- **Exercise brief**
Using the data that follows, return exactly the lines from the one that contains "hexagonal diamond elemental" through the one that contains "(MgCu2 type (C15))", ends included.

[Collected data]
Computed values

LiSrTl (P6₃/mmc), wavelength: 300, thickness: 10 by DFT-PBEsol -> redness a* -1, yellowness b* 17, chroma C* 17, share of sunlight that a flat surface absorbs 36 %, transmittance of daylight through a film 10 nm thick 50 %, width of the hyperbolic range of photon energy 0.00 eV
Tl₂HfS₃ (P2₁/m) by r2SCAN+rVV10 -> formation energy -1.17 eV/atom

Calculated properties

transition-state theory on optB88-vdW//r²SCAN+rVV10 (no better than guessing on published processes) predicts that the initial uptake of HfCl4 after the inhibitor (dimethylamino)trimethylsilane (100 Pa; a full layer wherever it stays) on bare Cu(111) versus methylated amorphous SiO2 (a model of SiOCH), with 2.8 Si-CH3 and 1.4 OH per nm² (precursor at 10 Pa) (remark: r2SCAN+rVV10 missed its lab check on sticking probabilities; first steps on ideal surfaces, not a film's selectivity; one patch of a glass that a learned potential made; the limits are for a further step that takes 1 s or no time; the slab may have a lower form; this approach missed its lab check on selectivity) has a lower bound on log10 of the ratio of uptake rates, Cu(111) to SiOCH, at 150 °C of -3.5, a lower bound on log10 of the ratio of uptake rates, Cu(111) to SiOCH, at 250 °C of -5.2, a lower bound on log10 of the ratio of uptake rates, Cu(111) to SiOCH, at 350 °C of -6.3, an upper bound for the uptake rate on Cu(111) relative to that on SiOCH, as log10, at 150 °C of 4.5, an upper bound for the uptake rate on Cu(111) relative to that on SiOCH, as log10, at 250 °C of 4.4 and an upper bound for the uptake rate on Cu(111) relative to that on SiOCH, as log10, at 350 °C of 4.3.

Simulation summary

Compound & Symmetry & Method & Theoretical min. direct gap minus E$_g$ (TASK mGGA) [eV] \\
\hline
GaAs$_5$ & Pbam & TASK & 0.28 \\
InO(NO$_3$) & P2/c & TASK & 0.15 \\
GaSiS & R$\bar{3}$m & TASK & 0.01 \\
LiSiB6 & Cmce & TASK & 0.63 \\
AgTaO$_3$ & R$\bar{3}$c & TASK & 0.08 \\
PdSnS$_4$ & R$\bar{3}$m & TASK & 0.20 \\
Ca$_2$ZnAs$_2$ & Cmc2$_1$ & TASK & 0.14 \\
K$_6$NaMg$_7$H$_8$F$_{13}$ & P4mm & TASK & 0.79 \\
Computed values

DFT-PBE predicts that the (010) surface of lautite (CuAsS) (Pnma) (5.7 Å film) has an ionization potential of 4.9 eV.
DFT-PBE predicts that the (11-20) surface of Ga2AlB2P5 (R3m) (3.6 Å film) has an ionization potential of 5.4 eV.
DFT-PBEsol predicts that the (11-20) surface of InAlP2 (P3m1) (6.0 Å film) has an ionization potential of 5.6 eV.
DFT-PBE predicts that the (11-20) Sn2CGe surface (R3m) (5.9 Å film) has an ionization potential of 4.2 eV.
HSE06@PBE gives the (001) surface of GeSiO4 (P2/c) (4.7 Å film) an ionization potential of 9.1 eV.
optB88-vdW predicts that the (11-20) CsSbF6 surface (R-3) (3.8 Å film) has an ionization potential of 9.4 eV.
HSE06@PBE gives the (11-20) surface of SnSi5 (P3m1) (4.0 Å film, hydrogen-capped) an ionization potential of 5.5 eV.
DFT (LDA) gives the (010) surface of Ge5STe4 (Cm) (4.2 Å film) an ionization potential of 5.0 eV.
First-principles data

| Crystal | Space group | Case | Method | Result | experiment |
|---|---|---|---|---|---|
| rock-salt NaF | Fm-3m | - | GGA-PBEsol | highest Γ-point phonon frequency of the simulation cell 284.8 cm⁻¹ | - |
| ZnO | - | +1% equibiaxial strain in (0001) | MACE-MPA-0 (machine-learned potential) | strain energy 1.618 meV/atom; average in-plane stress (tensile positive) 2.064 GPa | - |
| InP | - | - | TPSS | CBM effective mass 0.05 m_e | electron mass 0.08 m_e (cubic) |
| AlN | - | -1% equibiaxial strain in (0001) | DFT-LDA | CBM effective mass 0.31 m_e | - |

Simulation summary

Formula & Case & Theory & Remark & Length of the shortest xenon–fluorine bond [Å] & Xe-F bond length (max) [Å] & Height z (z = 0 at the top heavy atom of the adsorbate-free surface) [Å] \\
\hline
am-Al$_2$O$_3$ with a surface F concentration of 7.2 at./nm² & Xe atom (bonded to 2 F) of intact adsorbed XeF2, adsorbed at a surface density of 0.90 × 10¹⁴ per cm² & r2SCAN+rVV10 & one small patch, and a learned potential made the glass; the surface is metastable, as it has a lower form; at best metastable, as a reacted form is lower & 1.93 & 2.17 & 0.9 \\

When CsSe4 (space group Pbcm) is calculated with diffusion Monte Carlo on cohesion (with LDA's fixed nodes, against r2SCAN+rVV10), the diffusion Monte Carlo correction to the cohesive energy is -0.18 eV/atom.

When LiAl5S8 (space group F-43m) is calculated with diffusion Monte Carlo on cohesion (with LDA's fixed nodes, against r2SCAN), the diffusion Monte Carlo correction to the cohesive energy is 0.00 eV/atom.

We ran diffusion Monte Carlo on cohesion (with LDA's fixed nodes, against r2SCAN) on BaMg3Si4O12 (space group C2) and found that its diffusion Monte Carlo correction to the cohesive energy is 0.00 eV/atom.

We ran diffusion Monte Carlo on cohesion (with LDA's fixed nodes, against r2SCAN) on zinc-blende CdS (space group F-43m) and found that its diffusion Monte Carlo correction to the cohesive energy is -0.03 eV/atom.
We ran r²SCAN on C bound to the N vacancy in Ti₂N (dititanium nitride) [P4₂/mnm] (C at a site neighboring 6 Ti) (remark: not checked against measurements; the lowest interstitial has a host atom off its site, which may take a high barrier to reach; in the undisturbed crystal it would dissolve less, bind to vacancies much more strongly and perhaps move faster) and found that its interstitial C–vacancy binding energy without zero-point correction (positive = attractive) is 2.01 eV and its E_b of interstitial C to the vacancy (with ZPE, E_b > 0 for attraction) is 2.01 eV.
--
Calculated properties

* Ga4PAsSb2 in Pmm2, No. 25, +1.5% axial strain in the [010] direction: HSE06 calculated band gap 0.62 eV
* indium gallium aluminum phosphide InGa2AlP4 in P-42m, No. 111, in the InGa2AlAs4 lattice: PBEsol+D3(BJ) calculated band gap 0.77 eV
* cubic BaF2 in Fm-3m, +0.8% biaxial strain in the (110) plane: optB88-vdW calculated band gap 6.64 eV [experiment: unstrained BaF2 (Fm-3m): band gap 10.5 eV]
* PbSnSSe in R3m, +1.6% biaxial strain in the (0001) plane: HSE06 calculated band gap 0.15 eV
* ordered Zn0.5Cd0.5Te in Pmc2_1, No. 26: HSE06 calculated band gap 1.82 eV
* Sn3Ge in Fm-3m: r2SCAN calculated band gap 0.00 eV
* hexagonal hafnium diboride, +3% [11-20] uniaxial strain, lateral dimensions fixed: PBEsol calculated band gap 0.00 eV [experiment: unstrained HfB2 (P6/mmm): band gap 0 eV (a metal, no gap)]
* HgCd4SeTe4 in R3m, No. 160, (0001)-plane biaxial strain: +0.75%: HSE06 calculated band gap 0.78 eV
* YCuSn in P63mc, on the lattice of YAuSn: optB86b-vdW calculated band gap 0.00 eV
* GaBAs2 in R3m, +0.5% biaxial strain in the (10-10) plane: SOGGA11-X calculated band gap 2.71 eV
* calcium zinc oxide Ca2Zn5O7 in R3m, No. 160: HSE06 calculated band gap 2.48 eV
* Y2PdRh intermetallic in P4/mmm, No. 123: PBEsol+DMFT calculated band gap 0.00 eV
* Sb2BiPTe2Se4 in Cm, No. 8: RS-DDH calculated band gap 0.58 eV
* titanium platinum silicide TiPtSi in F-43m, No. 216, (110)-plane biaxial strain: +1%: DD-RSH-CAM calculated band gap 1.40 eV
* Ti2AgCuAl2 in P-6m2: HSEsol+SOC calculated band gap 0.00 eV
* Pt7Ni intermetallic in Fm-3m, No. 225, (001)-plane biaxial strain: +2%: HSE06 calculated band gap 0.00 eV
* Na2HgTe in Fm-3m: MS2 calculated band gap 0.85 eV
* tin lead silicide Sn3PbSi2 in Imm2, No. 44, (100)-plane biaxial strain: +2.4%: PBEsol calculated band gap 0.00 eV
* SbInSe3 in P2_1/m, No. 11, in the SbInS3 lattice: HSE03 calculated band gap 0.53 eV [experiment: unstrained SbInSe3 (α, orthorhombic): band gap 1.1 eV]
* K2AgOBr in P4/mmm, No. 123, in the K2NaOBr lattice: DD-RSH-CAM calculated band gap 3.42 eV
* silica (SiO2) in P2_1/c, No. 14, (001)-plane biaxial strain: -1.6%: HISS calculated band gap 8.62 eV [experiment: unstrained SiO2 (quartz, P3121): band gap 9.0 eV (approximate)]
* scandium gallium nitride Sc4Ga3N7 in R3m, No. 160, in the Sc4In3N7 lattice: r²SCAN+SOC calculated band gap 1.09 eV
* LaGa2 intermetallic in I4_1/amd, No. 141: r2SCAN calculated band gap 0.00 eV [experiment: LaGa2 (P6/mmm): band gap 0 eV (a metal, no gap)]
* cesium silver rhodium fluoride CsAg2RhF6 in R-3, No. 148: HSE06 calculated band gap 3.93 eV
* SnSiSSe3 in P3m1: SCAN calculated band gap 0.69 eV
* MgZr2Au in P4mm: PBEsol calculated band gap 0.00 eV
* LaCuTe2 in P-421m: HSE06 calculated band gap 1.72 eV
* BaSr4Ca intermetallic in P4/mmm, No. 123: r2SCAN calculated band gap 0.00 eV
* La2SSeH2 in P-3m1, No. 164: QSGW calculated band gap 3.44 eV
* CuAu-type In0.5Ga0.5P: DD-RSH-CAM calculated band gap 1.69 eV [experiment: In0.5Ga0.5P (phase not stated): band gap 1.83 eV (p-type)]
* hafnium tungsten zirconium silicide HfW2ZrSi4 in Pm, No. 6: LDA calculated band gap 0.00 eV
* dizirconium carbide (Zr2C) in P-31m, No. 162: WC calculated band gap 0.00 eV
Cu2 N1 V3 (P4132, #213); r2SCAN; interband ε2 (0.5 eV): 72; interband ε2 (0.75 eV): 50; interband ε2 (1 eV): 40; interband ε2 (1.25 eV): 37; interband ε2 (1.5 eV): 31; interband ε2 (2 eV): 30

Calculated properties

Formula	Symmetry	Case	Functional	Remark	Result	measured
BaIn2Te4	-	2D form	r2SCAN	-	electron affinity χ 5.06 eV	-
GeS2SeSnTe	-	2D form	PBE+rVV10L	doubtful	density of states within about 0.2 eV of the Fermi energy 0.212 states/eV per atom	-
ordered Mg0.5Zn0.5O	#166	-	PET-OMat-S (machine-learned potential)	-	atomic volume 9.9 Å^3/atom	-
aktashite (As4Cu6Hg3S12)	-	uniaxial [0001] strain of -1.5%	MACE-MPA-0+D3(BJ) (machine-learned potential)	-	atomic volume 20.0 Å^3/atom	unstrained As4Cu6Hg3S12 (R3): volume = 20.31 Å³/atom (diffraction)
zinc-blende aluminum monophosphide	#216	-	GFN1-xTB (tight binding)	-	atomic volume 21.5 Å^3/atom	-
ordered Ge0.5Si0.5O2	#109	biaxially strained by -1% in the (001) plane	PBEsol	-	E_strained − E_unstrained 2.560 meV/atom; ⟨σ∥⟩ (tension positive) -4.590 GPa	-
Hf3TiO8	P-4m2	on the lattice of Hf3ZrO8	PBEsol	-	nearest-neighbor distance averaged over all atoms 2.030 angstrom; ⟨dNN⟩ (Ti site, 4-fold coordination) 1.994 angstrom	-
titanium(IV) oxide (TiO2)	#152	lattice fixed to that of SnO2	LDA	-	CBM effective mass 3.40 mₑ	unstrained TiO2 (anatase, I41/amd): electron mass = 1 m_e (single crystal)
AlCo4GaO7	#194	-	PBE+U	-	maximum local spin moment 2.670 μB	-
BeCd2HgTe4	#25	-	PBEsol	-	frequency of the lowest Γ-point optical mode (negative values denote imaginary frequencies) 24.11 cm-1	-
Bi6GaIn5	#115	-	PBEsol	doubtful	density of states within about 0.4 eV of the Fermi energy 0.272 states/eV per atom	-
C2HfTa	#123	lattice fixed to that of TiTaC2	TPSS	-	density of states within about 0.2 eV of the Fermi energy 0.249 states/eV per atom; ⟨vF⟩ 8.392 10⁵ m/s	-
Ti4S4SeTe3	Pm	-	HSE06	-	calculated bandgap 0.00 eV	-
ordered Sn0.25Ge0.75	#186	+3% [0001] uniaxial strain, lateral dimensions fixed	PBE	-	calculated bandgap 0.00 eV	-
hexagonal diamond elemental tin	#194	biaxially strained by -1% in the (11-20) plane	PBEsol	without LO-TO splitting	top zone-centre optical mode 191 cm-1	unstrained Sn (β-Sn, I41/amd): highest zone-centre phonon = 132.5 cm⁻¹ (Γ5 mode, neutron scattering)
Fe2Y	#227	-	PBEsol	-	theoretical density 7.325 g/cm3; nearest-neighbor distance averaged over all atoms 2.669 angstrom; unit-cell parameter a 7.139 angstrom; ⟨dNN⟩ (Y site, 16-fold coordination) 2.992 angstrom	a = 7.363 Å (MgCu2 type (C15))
* * *
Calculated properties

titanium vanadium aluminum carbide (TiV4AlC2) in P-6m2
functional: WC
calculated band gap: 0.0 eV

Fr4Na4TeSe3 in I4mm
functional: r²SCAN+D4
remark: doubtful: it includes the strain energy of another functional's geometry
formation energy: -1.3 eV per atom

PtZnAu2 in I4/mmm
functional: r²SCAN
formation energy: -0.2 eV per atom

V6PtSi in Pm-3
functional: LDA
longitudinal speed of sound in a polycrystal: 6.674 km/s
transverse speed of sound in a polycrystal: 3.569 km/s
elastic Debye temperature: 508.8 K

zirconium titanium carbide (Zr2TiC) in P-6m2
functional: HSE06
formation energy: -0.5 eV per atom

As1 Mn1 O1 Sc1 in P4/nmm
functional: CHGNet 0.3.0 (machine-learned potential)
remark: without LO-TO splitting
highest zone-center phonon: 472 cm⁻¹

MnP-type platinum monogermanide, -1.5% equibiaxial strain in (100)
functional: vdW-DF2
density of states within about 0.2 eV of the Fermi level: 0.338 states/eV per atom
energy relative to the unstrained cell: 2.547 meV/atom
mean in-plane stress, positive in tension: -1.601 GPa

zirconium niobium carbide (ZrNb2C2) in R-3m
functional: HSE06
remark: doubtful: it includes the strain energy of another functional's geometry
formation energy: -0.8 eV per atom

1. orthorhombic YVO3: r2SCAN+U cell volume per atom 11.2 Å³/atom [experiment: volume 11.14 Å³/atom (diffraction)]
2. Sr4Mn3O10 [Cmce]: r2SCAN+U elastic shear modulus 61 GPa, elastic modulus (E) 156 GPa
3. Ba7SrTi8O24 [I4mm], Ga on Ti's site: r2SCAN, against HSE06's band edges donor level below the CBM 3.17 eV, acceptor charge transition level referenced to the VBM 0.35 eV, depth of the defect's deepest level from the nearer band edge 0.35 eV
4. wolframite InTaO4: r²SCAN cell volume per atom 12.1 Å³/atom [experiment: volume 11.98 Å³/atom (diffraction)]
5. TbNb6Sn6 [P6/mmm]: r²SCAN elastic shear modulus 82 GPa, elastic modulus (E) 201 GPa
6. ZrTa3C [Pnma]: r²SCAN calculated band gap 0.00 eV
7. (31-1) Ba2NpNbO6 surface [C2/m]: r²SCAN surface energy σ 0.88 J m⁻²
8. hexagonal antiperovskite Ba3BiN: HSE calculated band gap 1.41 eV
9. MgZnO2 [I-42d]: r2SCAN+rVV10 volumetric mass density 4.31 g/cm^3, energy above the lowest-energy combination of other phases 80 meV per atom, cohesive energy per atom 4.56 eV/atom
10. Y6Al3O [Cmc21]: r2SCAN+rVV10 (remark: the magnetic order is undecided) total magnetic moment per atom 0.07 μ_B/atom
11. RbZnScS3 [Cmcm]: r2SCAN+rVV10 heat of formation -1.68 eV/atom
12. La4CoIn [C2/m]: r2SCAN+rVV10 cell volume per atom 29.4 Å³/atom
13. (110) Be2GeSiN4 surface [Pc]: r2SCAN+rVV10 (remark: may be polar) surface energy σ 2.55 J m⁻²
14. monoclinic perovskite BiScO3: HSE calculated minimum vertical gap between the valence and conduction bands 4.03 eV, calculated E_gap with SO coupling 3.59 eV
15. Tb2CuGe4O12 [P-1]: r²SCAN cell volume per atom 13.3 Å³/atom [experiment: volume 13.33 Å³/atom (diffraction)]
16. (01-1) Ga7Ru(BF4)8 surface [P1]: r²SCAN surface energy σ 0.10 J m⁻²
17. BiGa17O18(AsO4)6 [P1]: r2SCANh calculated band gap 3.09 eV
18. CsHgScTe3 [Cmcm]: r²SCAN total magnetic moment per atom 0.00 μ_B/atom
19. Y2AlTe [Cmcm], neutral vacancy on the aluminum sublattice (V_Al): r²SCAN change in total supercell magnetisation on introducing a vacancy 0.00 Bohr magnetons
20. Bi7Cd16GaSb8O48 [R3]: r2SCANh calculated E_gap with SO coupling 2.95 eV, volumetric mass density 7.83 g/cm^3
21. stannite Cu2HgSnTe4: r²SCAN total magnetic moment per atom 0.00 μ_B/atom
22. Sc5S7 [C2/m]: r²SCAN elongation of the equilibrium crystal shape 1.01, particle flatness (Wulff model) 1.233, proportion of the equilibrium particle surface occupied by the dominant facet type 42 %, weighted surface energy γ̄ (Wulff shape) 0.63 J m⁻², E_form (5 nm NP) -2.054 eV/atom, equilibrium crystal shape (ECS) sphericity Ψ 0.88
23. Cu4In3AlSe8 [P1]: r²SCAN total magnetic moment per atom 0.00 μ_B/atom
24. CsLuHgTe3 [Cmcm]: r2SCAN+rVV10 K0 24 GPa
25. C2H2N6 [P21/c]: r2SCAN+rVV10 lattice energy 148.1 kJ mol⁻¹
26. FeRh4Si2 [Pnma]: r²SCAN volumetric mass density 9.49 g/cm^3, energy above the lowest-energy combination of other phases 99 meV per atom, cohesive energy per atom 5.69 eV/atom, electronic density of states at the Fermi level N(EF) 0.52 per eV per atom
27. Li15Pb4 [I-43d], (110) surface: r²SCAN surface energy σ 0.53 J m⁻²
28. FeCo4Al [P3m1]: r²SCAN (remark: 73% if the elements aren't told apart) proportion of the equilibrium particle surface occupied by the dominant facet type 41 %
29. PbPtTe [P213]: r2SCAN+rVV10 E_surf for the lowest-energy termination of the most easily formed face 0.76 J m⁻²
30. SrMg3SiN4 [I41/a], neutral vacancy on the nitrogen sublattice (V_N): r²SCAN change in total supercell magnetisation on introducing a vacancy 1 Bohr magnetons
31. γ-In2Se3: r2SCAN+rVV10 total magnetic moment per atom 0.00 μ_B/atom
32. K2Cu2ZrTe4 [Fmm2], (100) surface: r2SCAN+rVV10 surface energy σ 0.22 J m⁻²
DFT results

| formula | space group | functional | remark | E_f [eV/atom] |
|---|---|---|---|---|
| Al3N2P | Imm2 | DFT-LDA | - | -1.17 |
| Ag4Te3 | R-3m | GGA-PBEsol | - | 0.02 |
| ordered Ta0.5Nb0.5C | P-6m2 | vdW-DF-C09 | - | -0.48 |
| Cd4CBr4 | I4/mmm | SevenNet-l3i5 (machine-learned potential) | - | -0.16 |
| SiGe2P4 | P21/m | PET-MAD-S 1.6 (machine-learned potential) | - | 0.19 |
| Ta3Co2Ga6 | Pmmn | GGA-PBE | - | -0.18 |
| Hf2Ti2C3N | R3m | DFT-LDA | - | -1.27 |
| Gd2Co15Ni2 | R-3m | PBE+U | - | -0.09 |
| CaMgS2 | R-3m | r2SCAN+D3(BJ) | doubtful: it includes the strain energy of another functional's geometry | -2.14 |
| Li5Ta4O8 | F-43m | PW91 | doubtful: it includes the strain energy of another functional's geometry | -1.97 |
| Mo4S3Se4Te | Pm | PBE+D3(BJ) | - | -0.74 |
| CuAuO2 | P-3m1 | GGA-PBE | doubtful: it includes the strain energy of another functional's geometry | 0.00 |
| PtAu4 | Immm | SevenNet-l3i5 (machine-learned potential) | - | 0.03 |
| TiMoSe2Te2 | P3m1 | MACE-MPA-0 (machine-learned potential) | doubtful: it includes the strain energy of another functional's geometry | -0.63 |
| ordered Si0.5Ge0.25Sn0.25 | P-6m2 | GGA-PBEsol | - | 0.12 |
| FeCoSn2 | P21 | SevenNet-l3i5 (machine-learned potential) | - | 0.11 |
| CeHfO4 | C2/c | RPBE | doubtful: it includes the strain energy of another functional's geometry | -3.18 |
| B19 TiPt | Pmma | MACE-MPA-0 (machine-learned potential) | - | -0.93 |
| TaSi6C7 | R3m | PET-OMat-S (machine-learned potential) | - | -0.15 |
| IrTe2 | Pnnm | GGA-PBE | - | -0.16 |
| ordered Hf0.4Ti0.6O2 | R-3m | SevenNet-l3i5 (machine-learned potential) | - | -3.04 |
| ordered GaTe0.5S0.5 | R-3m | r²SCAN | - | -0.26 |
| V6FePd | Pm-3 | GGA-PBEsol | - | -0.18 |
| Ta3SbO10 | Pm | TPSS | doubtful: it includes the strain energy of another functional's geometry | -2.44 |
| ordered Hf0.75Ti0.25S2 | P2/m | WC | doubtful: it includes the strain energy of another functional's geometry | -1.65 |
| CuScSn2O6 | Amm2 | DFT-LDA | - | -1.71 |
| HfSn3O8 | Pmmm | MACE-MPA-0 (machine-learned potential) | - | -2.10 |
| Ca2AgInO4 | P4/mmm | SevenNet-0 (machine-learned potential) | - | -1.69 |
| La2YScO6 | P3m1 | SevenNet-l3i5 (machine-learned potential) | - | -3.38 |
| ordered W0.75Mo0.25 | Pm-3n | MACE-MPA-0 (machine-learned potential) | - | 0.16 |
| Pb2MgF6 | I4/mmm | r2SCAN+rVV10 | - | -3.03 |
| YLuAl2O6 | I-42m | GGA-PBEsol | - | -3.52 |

- **Solved exercise**
hexagonal diamond elemental tin	#194	biaxially strained by -1% in the (11-20) plane	PBEsol	without LO-TO splitting	top zone-centre optical mode 191 cm-1	unstrained Sn (β-Sn, I41/amd): highest zone-centre phonon = 132.5 cm⁻¹ (Γ5 mode, neutron scattering)
Fe2Y	#227	-	PBEsol	-	theoretical density 7.325 g/cm3; nearest-neighbor distance averaged over all atoms 2.669 angstrom; unit-cell parameter a 7.139 angstrom; ⟨dNN⟩ (Y site, 16-fold coordination) 2.992 angstrom	a = 7.363 Å (MgCu2 type (C15))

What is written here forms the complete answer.